Of the lines listed below, return exactly those that run from the line containing "function 4.22 eV" through the line containing "states/eV per atom", both included.

[[ Data to examine open ]]

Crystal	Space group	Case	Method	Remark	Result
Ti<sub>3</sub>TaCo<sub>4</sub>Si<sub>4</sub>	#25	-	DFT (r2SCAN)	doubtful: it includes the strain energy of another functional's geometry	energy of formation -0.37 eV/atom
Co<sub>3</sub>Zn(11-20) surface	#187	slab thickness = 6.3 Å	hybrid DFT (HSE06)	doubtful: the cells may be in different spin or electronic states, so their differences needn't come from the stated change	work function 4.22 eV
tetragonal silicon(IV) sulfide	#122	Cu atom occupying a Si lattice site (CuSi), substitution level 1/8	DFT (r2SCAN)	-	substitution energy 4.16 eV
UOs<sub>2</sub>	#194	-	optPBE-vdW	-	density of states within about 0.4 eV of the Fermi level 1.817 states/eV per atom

[[ Data to examine closed ]]
[[ Data to examine open ]]

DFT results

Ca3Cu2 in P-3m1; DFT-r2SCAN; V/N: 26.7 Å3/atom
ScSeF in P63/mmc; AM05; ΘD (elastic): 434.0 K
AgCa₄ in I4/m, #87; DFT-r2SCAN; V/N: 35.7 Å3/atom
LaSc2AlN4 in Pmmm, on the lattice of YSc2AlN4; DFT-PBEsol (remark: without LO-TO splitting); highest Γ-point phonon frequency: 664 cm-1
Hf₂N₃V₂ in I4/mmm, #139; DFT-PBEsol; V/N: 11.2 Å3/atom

[[ Data to examine closed ]]
[[ Data to examine open ]]

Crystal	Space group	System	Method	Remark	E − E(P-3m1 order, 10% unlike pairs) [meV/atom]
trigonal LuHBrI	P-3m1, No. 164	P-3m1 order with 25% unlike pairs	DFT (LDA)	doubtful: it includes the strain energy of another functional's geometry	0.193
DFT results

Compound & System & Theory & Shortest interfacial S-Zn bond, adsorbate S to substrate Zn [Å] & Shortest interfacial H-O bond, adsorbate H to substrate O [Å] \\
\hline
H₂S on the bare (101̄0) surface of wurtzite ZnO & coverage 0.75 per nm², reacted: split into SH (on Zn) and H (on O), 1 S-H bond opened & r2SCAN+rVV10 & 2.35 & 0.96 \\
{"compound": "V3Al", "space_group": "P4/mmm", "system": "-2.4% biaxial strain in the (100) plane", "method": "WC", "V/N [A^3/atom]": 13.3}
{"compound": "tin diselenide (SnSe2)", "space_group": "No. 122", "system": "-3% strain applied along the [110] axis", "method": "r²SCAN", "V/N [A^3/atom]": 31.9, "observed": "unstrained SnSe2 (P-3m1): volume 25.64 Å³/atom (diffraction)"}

[[ Data to examine closed ]]

Response to this exercise |
Co<sub>3</sub>Zn(11-20) surface	#187	slab thickness = 6.3 Å	hybrid DFT (HSE06)	doubtful: the cells may be in different spin or electronic states, so their differences needn't come from the stated change	work function 4.22 eV
tetragonal silicon(IV) sulfide	#122	Cu atom occupying a Si lattice site (CuSi), substitution level 1/8	DFT (r2SCAN)	-	substitution energy 4.16 eV
UOs<sub>2</sub>	#194	-	optPBE-vdW	-	density of states within about 0.4 eV of the Fermi level 1.817 states/eV per atom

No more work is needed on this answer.